Problem
Use the passage on the DSSC study to answer these:
(a) In what year was the Arduino technology created?
(b) Which four real-time parameters are given as examples of what was measured?
(c) Which section showed the results through graphs and tables?

Source passage
—————
A good measuring device or instrument is required to produce an energy and exergy analysis on PV for accurate and effective data. The first step for this analysis involves the initial measurement data and parameters. However, the standard and available commercial measuring instruments are expensive, promoting many studies to create cheap and affordable ones.

Several studies utilized the Arduino technology created in 2005 for measuring PV data [31-33], but failed to explain the amount of energy and exergy produced. Therefore, this study analyzed the exergy and energy performance of the DSSC module. This used real time parameters measurements such as intensity, temperature, current, and voltage using Arduino and sensors. This was followed by calculating the amount of power, exergy rate, energy, and efficiency, presenting the results through graphs and tables.

This also contributed to science by explaining the potential of red fruit (Pandanus coneideus) as an absorbent medium for DSSC fabrication. The results will impact the people in Merauke Regency to take advantage of the red fruit as a new renewable energy source.

The structure involved began with an introduction, study motivation, and problems in section 1, while section 2 explained the material and methods, including the basic concepts of energy and exergy and their parameters. Furthermore, it explained the DSSC fabrication stage using red fruit (Pandanus coneideus) and the testing method under direct sunlight using an Arduino board. Section 3 showed the results through graphs and tables with real-time measurement. The last section showed the conclusions and future development of DSSC.
—————
Listed records
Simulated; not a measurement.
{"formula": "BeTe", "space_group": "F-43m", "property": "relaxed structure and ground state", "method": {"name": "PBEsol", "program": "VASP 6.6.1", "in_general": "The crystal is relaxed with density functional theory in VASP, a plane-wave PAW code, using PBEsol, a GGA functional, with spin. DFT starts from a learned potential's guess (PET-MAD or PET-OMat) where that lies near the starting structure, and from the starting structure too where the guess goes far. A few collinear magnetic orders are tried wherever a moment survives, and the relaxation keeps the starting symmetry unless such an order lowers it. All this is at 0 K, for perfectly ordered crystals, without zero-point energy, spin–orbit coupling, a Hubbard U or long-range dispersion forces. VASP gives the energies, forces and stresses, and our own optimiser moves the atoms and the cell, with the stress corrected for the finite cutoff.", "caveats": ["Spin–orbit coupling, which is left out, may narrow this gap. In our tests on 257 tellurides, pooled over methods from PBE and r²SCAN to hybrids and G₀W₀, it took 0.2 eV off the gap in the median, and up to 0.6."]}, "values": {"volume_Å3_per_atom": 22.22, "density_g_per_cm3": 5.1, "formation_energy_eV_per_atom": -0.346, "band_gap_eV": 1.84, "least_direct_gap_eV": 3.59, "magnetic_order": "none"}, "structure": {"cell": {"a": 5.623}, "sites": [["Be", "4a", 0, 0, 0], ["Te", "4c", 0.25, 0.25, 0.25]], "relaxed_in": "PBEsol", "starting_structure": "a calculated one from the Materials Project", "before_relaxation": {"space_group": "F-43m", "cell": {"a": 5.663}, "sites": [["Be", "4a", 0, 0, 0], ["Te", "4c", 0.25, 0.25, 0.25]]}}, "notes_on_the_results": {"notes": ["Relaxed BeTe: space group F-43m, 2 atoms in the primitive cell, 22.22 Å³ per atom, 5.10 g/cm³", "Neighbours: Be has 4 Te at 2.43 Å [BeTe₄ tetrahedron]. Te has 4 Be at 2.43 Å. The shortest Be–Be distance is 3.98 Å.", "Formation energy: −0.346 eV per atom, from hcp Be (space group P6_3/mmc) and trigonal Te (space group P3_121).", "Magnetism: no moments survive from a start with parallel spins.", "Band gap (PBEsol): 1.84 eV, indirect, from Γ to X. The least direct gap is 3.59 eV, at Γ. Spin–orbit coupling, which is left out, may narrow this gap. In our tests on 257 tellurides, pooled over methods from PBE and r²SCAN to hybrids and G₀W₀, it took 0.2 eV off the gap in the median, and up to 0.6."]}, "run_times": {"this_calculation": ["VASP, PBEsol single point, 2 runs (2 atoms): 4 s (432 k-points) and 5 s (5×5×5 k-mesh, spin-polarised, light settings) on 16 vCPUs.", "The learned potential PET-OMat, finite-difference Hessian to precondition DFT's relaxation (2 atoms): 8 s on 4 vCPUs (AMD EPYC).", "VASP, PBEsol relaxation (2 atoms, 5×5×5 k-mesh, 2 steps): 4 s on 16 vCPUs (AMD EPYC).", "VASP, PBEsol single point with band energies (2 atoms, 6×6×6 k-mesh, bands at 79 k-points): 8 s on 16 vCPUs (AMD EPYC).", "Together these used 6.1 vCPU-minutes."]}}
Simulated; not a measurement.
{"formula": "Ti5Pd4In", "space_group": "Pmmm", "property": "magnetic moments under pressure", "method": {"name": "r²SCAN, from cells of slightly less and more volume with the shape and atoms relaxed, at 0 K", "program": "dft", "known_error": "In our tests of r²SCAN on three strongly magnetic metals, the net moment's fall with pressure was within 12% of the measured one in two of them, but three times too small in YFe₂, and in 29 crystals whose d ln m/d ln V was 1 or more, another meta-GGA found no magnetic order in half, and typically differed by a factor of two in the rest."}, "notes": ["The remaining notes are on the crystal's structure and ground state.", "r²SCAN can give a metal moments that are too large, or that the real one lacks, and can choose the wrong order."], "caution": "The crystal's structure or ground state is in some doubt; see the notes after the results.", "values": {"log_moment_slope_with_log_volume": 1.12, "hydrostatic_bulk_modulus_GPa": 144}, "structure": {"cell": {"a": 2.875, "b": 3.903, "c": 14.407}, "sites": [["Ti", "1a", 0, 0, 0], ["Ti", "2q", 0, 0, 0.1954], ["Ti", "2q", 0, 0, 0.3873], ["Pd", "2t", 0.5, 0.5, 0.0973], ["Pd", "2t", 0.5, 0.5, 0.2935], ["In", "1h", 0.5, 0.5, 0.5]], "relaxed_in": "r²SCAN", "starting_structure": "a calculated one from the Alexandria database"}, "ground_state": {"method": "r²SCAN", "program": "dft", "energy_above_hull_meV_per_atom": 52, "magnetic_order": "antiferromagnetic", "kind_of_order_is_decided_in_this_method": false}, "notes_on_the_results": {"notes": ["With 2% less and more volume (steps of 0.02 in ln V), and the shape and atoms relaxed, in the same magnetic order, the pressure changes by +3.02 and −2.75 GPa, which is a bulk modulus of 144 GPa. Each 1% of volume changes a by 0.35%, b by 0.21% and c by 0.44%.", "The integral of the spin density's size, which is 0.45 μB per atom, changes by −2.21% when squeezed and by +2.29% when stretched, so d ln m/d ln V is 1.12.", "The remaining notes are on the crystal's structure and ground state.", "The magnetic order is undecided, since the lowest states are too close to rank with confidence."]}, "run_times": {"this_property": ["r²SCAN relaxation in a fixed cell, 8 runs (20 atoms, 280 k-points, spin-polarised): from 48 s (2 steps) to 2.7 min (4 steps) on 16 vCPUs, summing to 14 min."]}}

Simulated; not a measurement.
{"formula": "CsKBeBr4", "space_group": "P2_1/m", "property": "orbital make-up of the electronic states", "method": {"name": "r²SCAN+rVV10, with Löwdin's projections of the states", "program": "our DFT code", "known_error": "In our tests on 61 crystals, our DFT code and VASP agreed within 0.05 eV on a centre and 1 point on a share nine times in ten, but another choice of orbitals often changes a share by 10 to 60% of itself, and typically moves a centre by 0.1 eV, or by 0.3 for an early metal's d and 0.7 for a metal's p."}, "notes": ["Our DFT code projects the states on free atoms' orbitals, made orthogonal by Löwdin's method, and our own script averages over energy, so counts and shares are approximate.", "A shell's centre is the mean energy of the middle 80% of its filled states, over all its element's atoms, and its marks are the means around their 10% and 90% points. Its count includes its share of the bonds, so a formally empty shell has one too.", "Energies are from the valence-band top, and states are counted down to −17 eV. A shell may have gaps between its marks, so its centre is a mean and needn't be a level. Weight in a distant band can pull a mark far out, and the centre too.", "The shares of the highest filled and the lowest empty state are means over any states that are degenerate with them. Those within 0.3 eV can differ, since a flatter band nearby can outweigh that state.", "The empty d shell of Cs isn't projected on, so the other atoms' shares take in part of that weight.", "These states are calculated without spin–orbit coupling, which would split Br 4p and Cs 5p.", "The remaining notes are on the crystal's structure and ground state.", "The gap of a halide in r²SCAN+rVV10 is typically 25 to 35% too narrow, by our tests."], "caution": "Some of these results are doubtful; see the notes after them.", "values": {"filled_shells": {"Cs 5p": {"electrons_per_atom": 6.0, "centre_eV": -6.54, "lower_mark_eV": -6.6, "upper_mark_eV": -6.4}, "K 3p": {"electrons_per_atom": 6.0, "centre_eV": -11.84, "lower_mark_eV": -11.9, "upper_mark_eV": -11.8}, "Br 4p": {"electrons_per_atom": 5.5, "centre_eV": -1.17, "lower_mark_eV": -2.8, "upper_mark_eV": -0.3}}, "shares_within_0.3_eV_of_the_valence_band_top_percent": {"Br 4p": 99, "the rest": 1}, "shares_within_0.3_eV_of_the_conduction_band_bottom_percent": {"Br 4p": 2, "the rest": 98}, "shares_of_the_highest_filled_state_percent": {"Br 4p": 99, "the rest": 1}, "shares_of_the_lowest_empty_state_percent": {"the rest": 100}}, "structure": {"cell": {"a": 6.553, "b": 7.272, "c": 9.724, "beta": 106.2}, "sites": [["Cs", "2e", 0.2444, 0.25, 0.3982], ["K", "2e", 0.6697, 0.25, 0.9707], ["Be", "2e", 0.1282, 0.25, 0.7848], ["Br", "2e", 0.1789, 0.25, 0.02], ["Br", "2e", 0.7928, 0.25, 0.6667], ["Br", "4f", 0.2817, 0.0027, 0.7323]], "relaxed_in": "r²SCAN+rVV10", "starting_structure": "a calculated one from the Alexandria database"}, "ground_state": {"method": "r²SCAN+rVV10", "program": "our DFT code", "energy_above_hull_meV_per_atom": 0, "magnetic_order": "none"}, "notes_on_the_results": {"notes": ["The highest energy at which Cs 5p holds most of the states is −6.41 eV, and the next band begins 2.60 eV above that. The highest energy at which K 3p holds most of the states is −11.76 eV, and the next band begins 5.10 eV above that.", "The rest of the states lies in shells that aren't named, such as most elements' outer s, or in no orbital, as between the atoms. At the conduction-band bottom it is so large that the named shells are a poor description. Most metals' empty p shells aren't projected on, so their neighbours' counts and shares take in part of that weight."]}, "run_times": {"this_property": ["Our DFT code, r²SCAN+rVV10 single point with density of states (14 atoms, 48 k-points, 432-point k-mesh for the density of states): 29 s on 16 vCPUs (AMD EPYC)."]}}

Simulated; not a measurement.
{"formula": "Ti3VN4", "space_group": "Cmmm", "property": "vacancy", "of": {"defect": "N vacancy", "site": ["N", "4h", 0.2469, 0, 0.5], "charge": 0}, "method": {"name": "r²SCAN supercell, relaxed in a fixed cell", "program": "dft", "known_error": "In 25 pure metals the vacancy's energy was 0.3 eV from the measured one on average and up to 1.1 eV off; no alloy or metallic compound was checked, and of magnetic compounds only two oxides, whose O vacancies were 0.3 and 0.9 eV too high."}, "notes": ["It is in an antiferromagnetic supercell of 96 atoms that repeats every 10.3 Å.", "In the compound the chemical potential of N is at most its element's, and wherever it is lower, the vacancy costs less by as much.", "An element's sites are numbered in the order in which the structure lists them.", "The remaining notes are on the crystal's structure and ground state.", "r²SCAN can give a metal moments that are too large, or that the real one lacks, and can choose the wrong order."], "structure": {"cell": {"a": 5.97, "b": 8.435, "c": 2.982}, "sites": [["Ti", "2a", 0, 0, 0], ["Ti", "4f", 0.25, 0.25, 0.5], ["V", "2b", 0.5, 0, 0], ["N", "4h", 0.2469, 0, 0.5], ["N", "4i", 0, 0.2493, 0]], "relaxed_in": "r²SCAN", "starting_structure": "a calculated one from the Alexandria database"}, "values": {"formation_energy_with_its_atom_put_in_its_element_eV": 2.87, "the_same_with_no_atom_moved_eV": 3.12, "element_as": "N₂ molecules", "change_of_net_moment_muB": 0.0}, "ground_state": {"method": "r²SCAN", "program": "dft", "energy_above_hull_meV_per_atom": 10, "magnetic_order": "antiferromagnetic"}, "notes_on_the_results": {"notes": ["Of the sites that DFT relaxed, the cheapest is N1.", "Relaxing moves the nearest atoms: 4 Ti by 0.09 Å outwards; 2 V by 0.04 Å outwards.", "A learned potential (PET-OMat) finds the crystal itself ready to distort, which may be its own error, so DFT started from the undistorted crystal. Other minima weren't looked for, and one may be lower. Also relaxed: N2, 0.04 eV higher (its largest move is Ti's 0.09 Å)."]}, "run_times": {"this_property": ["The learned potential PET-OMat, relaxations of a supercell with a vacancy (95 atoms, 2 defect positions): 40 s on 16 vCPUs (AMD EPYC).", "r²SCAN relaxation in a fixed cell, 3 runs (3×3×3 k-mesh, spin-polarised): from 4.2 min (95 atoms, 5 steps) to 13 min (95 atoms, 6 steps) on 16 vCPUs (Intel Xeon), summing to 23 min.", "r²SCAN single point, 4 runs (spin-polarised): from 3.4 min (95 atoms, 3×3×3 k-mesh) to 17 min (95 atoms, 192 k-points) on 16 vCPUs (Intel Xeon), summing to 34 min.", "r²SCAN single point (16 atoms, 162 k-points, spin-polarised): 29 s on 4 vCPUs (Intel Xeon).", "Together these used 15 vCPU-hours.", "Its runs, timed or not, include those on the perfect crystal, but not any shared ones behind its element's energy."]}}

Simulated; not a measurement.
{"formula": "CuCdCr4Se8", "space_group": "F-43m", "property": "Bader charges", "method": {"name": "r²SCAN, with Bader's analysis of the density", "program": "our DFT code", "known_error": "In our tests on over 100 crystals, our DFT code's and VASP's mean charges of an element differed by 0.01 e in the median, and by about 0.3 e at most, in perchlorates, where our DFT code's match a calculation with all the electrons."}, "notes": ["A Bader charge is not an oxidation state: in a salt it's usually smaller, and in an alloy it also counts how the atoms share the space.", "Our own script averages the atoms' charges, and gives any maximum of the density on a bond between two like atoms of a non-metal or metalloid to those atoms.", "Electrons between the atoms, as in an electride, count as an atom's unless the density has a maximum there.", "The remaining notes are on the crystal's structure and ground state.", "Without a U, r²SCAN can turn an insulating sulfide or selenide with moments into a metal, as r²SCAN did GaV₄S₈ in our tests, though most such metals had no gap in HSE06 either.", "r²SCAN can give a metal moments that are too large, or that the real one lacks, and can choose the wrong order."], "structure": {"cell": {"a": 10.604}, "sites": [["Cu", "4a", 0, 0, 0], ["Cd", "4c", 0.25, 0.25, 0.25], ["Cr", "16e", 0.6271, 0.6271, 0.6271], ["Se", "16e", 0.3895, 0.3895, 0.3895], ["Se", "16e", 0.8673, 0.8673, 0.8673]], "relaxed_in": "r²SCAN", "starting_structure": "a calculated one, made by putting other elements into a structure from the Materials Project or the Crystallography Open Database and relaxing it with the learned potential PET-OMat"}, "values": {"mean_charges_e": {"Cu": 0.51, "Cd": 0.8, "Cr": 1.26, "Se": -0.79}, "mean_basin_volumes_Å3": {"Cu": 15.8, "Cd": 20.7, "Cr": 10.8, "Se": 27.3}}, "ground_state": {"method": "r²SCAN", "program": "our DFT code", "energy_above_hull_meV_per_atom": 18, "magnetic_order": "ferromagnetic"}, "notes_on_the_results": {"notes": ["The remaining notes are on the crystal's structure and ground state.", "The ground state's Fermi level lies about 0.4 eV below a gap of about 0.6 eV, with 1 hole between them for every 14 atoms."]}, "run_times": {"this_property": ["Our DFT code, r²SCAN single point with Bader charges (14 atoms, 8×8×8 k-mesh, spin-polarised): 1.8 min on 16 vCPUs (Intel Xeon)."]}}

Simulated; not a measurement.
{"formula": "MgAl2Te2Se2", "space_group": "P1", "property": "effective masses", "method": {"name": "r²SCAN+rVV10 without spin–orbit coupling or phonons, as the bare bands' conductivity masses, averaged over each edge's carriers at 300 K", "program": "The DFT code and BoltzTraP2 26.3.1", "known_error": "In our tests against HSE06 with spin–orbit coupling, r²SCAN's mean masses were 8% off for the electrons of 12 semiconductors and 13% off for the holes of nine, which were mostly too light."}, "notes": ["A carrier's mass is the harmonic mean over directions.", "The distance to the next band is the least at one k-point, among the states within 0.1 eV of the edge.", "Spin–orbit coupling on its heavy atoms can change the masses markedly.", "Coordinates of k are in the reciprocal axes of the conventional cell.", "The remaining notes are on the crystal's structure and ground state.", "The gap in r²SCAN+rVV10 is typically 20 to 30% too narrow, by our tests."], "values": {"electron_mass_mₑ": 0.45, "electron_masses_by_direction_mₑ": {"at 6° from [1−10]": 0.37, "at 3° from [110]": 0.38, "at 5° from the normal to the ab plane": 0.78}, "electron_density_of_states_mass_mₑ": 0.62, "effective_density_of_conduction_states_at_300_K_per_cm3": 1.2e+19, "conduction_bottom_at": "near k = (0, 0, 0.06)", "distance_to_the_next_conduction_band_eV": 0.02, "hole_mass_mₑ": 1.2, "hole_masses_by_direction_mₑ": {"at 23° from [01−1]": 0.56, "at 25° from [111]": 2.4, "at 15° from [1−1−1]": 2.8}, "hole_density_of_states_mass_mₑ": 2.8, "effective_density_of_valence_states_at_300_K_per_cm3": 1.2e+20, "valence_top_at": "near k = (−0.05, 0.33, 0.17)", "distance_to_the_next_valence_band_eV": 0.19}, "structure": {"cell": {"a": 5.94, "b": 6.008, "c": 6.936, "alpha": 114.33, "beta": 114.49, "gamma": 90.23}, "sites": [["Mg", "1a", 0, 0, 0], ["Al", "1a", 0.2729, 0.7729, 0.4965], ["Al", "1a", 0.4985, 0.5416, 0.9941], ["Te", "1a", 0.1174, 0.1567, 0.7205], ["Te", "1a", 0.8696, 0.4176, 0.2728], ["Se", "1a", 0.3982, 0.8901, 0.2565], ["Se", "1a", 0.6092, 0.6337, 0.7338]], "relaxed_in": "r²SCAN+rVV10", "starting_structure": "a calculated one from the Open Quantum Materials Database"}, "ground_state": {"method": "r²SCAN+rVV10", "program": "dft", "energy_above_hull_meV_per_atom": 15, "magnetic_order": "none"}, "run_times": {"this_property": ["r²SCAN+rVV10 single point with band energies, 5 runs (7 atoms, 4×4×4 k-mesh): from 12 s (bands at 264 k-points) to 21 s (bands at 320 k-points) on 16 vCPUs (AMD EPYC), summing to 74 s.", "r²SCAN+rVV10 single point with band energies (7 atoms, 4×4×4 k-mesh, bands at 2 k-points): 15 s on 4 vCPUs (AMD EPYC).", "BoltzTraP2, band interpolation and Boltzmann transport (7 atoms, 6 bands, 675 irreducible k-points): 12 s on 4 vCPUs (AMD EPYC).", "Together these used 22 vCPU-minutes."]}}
—————
Result below
(a) 2005
(b) Intensity, temperature, current, and voltage
(c) Section 3